**Work required**
Quote the records below word for word, please, from the very first line through the one that contains "We optimised the", and nothing beyond it.

━━━━━ Data extract

Tetragonal LaY2AlN from first principles

LaY2AlN was derived from La3AlN (Pm-3m) by replacing 66.7% of the La by Y in an ordered pattern.

We optimised the atoms and lattice with plane-wave PBEsol in Quantum ESPRESSO, keeping the symmetry. For comparison we relaxed it with the machine-learned potential PET-OMAD-S.

Computing times, on virtual CPUs of a shared Intel Xeon server
Method | k-points | One run
PBEsol (Quantum ESPRESSO) | 8×8×8 | 2.9 min on 2 CPUs
r2SCAN (VASP) | 8×8×8 | not given
HSE06 (VASP) | 6×6×6 | not given
PET-OMAD-S | n/a | under 1 s on 1 CPU
One run is the wall time to compute the 5-atom cell from scratch, at fixed geometry with those k-points, plus any analysis of its bands, orbitals and charges, which differs between methods. HSE06 (VASP) takes its exact exchange from every second k-point along each axis.

The thermal expansion is from quasi-harmonic theory to first order, for the perfect crystal. Against 85 measured crystals, PBEsol's mean coefficient was typically 8% off in insulators and 12% in metals, mostly too low, and one time in ten a quarter off or more. The phonons were computed in supercells, with k-meshes of their own and a smearing of 0.3 eV. The heat capacity is that of harmonic phonons and any free electrons at the static lattice, with the work of expansion. Against 97 measured crystals, PBEsol's heat capacity was typically 1.5% off, and one time in ten 5% or more.

The crystal is tetragonal (P4/mmm). Its primitive cell in JSON:
{"lattice_angstrom": [[4.7625, 0.0, 0.0], [0.0, 4.7625, 0.0], [0.0, 0.0, 4.9919]], "species": ["N", "Al", "Y", "Y", "La"], "fractional": [[0.5, 0.5, 0.5], [0.0, 0.0, 0.0], [0.0, 0.5, 0.5], [0.5, 0.0, 0.5], [0.5, 0.5, 0.0]]}

At 0 K, PBEsol finds no imaginary vibration at the zone centre, though PET-OMAD-S finds it unstable, with imaginary vibration in a supercell of 40 atoms (down to 33i cm⁻¹).

Property | PBEsol | PET-OMAD-S
Formation energy (eV/atom) | −0.917 | −0.853
Volume per atom (Å³) | 22.64 | 22.81
Mean linear thermal expansion coefficient at 300 K (10⁻⁶/K) | 7.85 | n/a
Heat capacity at constant pressure at 300 K (J/(K·mol of atoms)) | 23.5 | n/a

It has no band gap in PBEsol, and the states at the Fermi level are mainly Y d and La d. It has none in HSE06 either.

Cs3TeO4F (P-43m)

The starting structure is a calculated one, made by putting other elements into a structure from the Materials Project or the Crystallography Open Database and relaxing it with the learned potential PET-OMat.

The geometry is from r2SCAN (our DFT code, 500 eV cutoff) under symmetry constraints. Single-point runs followed with the hybrid HSE06 (our DFT code) and the hybrid HSEsol+SOC (our DFT code). Values from PBEsol (our DFT code) follow a separate relaxation.

Computing times, on virtual CPUs of a shared AMD EPYC server
Method | k-points | One run
r2SCAN (our DFT code) | 5×5×5 | 34 s on 1 CPU
PBEsol (our DFT code) | 5×5×5 | 17 s on 1 CPU
r2SCAN+D4 (our DFT code) | 5×5×5 | 21 s on 1 CPU
rMS-RPBEl (VASP) | 5×5×5 | not given
HSE06 (our DFT code) | 3×3×3 | 46 s on 1 CPU
HSEsol+SOC (our DFT code) | 3×3×3 | 3.4 min on 2 CPUs
HSE06+BSE (VASP) | 4×4×4 | not given
One run is the wall time to compute the 9-atom cell from scratch, at fixed geometry with those k-points, plus any analysis of its bands, orbitals and charges, which differs between methods. The time of a method with +BSE in its name includes its semilocal bands and screening, but not the run whose gap it borrows.

HSEsol is HSE06's screened hybrid on PBEsol in place of PBE.

Property | Method and value
Band gap (eV) | r2SCAN gives 3.84, HSE06 gives 5.06, PBEsol gives 3.13, HSEsol+SOC gives 4.96
Formation energy (eV/atom) | r2SCAN gives −1.815, PBEsol gives −1.704
Volume per atom (Å³) | r2SCAN gives 26.23, PBEsol gives 25.63
Mean static permittivity | r2SCAN gives 7.1, PBEsol gives 8.6
Bulk modulus (GPa) | PBEsol gives 23
Harmonic-mean electron mass (m_e) | r2SCAN gives 0.707, PBEsol gives 0.727

In r2SCAN the gap is nearly direct; the valence edge is mainly F p. rMS-RPBEl in the program VASP disagrees on the volume per atom, giving 29.63 Å³. Excitons were added by the Bethe-Salpeter equation (HSE06+BSE, in VASP), on PBEsol bands moved rigidly to the gap of HSE06. In tests, such excitons' binding energies lay up to 35% above those of published calculations. The ions are held still. In a polar crystal their screening weakens the real binding, at times severalfold if it is well under 1 eV. HSE06's gap is often 1 to 3 eV too narrow in a wide-gap crystal, and about 1 eV in a thin film, which puts the excitons too low by as much, and an index up to 15% too high. In HSE06+BSE, the lowest direct exciton's binding energy is 2.64 eV and the lowest bright exciton's energy is 3.56 eV. The binding energy counts from the smallest direct gap, and that exciton is dark or weak.

At 0 K, r2SCAN finds no imaginary vibration at the zone centre, though the machine-learned potential SevenNet-l3i5+D3(BJ) finds a vibration that is very soft or unstable.

data_Cs3TeO4F
_symmetry_space_group_name_H-M 'P-43m'
_symmetry_Int_Tables_number 215
_cell_length_a 6.18
_cell_length_b 6.18
_cell_length_c 6.18
_cell_angle_alpha 90
_cell_angle_beta 90
_cell_angle_gamma 90
loop_
_atom_site_label
_atom_site_fract_x
_atom_site_fract_y
_atom_site_fract_z
O1 0.1703 0.1703 0.1703
F1 0.5 0.5 0.5
Te1 0 0 0
Cs1 0 0.5 0.5

Cs has 2 F at 3.09 and 4 O at 3.07 Å; Te has 4 O at 1.82 Å.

Crystal record: La2Rh2Au (P4/mbm)

The starting structure is a calculated one from the Alexandria database (agm003010451).

r2SCAN: meta-GGA DFT (our DFT code), gave the structure
HSE06: hybrid DFT (our DFT code), at the r2SCAN geometry
PBEsol: plane-wave DFT (our DFT code), relaxed for itself
HSEsol+SOC: hybrid DFT (our DFT code), at the r2SCAN geometry

Computing times, on virtual CPUs of a shared AMD EPYC server
Method | k-points | One run
r2SCAN (our DFT code) | 4×4×8 | 77 s on 1 CPU
r2SCAN (VASP) | 4×4×8 | not given
PBEsol (our DFT code) | 4×4×8 | 49 s on 1 CPU
r2SCAN+D3(BJ) (our DFT code) | 4×4×8 | 41 s on 1 CPU
HSE06 (our DFT code) | 4×4×8 | 98 s on 6 CPUs
HSEsol+SOC (our DFT code) | 4×4×8 | 3.8 min on 16 CPUs
PBEsol+DMFT (w2dynamics) | 10×6×6 | not given
One run is the wall time to compute the 10-atom cell from scratch, at fixed geometry with those k-points, plus any analysis of its bands, orbitals and charges, which differs between methods. DMFT's k-points and times are for primitive cells, which can have fewer atoms, and one run covers its bands and all the iterations of its loop.

HSE06 tends to make a metal's bands too wide and its moments too large, so a GGA is often nearer to measurement. HSEsol+SOC tends to make a metal's bands too wide and its moments too large, so a GGA is often nearer to measurement. HSEsol is HSE06's screened hybrid on PBEsol in place of PBE. The density of states is a broadened average over interpolated bands, and can be 20% or more from the value at the Fermi level itself.

The crystal is tetragonal (P4/mbm). Its primitive cell in JSON:
{"lattice_angstrom": [[7.5095, 0.0, 0.0], [0.0, 7.5095, 0.0], [0.0, 0.0, 3.947]], "species": ["Rh", "Rh", "Rh", "Rh", "La", "La", "La", "La", "Au", "Au"], "fractional": [[0.3675, 0.8675, 0.5], [0.6325, 0.1325, 0.5], [0.1325, 0.3675, 0.5], [0.8675, 0.6325, 0.5], [0.177, 0.677, 0.0], [0.823, 0.323, 0.0], [0.323, 0.177, 0.0], [0.677, 0.823, 0.0], [0.0, 0.0, 0.5], [0.5, 0.5, 0.5]]}

Property | Method and value
Formation energy (eV/atom) | r2SCAN gives −0.784, PBEsol gives −0.683
Volume per atom (Å³) | r2SCAN gives 22.26, PBEsol gives 21.45
Bulk modulus (GPa) | PBEsol gives 103
Density of states at E_F (states/eV per atom) | r2SCAN gives 0.58, HSE06 gives 0.50, PBEsol gives 0.61, HSEsol+SOC gives 0.49
Shear modulus (GPa) | PBEsol gives 24
Debye temperature from elasticity (K) | PBEsol gives 183

It has no band gap in r2SCAN, and the states at the Fermi level are mainly La d and Rh d. It has none in HSE06 or HSEsol+SOC either. Dynamical mean-field theory (PBEsol+DMFT in w2dynamics; U = 4.5 eV and J = 0.67 eV on Rh d; no 4f states) describes the paramagnet at 600 K. Such results depend on U and J. The paramagnet is a Fermi liquid. It has a mass enhancement of 1.1 and no large unscreened d moment.

At 0 K, PBEsol finds it unstable, with imaginary vibration at the zone centre (down to 57i cm⁻¹).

Computed properties of Sc3NiAl3Si2 (P-62m)

The starting structure is a calculated one from the Open Quantum Materials Database.

How was it computed?
Structure relaxed by r2SCAN in our DFT code. Relaxed separately: PBEsol (our DFT code).

Computing times, on virtual CPUs of a shared AMD EPYC server
Method | k-points | One run
r2SCAN (our DFT code) | 6×6×8 | 52 s on 1 CPU
PBEsol (our DFT code) | 6×6×8 | 35 s on 1 CPU
rSCAN (GPAW) | 6×6×8 | not given
HSE06 (our DFT code) | 6×6×8 | 1.8 min on 4 CPUs
PBEsol+DMFT (w2dynamics) | 10×8×8 | not given
One run is the wall time to compute the 9-atom cell from scratch, at fixed geometry with those k-points, plus any analysis of its bands, orbitals and charges, which differs between methods. DMFT's k-points and times are for primitive cells, which can have fewer atoms, and one run covers its bands and all the iterations of its loop.

The properties listed below are for a state with no moment on Ni. The resistivity is only the part that phonons cause in a perfect, ordered crystal, by the Boltzmann equation with harmonic phonons and no thermal expansion. In tests, half of 74 compounds measured 1.1 to 2 times r2SCAN's value, or 1.2 to 2.1 times PBEsol's, in part from their defects. A quarter measured more, carbides often several times as much, and a few about a third less than was computed. The mean over directions is the inverse of the mean conductivity, and is near a polycrystal's value.

Where are the atoms?
The crystal is hexagonal (P-62m). Its primitive cell in JSON:
{"lattice_angstrom": [[6.5653, 0.0, 0.0], [-3.2827, 5.6857, 0.0], [0.0, 0.0, 3.96]], "species": ["Al", "Al", "Al", "Si", "Si", "Sc", "Sc", "Sc", "Ni"], "fractional": [[0.0, 0.237, 0.5], [0.237, 0.0, 0.5], [0.763, 0.763, 0.5], [0.6667, 0.3333, 0.5], [0.3333, 0.6667, 0.5], [0.0, 0.5905, 0.0], [0.5905, 0.0, 0.0], [0.4095, 0.4095, 0.0], [0.0, 0.0, 0.0]]}

What does the calculation predict?
Method | Formation energy (eV/atom) | Volume per atom (Å³) | Resistivity from phonons at 300 K (mean over directions), in μΩ cm | Bulk modulus (GPa)
r2SCAN | −0.785 | 16.42 | 29.4 | n/a
PBEsol | −0.777 | 16.15 | 29.2 | 114

It has no band gap in r2SCAN. It has none in HSE06 either. Dynamical mean-field theory (PBEsol+DMFT in w2dynamics; U = 8.5 eV and J = 0.93 eV on Ni d) describes the paramagnet at 600 K. Such results depend on U and J. The paramagnet is a Fermi liquid. It has a mass enhancement of 1.0 and no large unscreened d moment.

What is known of its stability?
At 0 K, r2SCAN finds no imaginary vibration in a supercell of 108 atoms.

Trigonal RbZnSeH from first principles

RbZnSeH was derived from NaZnSeH (R-3m) by replacing Na by Rb.

Method
HSE06: hybrid DFT (VASP), gave the structure
r2SCAN: meta-GGA DFT (VASP), relaxed for itself
PET-OMAD-S: machine-learned potential, relaxed for itself
mBJ: DFT with a model potential (VASP), at the HSE06 geometry

Computing times, on virtual CPUs of a shared Intel Xeon server
Method | k-points | One run
HSE06 (VASP) | 4×4×4 | 7 min on 16 CPUs
r2SCAN (VASP) | 7×7×7 | 6.4 min on 2 CPUs
mBJ (VASP) | 7×7×7 | 5.6 min on 1 CPU
M11-L (VASP) | 7×7×7 | 18 min on 6 CPUs
M06 (VASP) | 4×4×4 | 25 min on 16 CPUs
PET-OMAD-S | n/a | under 1 s on 1 CPU
One run is the wall time to compute the 8-atom cell from scratch, at fixed geometry with those k-points, plus any analysis of its bands, orbitals and charges, which differs between methods. Semilocal runs correct the energies, forces and stresses of HSE06 (VASP) for a coarse k-mesh, and a single run's time leaves them out.

The HSE06 k-mesh is coarse, which can put its gap about 0.05 eV off.

Structure
data_RbZnSeH
_symmetry_space_group_name_H-M 'R-3m'
_symmetry_Int_Tables_number 166
_cell_length_a 4.152
_cell_length_b 4.152
_cell_length_c 37.903
_cell_angle_alpha 90
_cell_angle_beta 90
_cell_angle_gamma 120
loop_
_atom_site_label
_atom_site_fract_x
_atom_site_fract_y
_atom_site_fract_z
H1 0 0 0.2023
Rb1 0 0 0
Rb2 0 0 0.5
Zn1 0 0 0.2452
Se1 0 0 0.3985

Zn has 1 H at 1.63 and 3 Se at 2.55 Å.

Properties
Property | Method and value
Band gap (eV) | HSE06 gives 2.93, r2SCAN gives 2.39, mBJ gives 3.57
Formation energy (eV/atom) | HSE06 gives −0.704, r2SCAN gives −0.743, PET-OMAD-S gives −0.616
Volume per atom (Å³) | HSE06 gives 23.58, r2SCAN gives 23.19, PET-OMAD-S gives 22.46
Bulk modulus (GPa) | PET-OMAD-S gives 32
Harmonic-mean electron mass (m_e) | r2SCAN gives 0.210
Harmonic-mean hole mass (m_e) | r2SCAN gives 0.80

In HSE06 the gap is direct; the valence edge is mainly Se p and H s; the conduction edge is mainly Zn s and Se s. Local-orbital LDA in the program SIESTA disagrees on the harmonic-mean hole mass, giving 0.50 m_e.

Stability
At 0 K, PET-OMAD-S finds no imaginary vibration in a supercell of 32 atoms.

━━━━━━━━━━

**Result below**
Tetragonal LaY2AlN from first principles

LaY2AlN was derived from La3AlN (Pm-3m) by replacing 66.7% of the La by Y in an ordered pattern.

We optimised the atoms and lattice with plane-wave PBEsol in Quantum ESPRESSO, keeping the symmetry. For comparison we relaxed it with the machine-learned potential PET-OMAD-S.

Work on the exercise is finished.